ALGEBRA

Algebra, branch of mathematics in which letters are used to represent basic arithmetic relations. As in arithmetic, the basic operations of algebra are addition, subtraction, multiplication, division, and the extraction of roots. Arithmetic, however, cannot generalize mathematical relations such as the Pythagorean theorem, which states that the sum of the squares of the sides of any right triangle is also a square. Arithmetic can only produce specific instances of these relations (for example, 3, 4, and 5, where 3² + 4² = 5²). But algebra can make a purely general statement that fulfills the conditions of the theorem: a² + b² = c². Any number multiplied by itself is termed squared and is indicated by a superscript number 2. For example, 3 × 3 is notated 3²; similarly, a × a is equivalent to a²(see Exponent; Power; Root).

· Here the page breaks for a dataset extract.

Machine-learning estimates for real and hypothetical materials:

ML-r2SCAN meta-GGA run on NaGe2N3 in P3_1, trigonal finished: shear modulus = 87 GPa
ML-r2SCAN+rVV10 run on ordered BeSe0.75S0.25 in Pmn2_1, orthorhombic finished: shear modulus = 59 GPa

Classical algebra, which is concerned with solving equations, uses symbols instead of specific numbers and uses arithmetic operations to establish ways of handling symbols (see Equation; Equations, Theory of). Modern algebra has evolved from classical algebra by increasing its attention to the structures within mathematics. Mathematicians consider modern algebra to be a set of objects with rules for connecting or relating them. As such, in its most general form, algebra may fairly be described as the language of mathematics.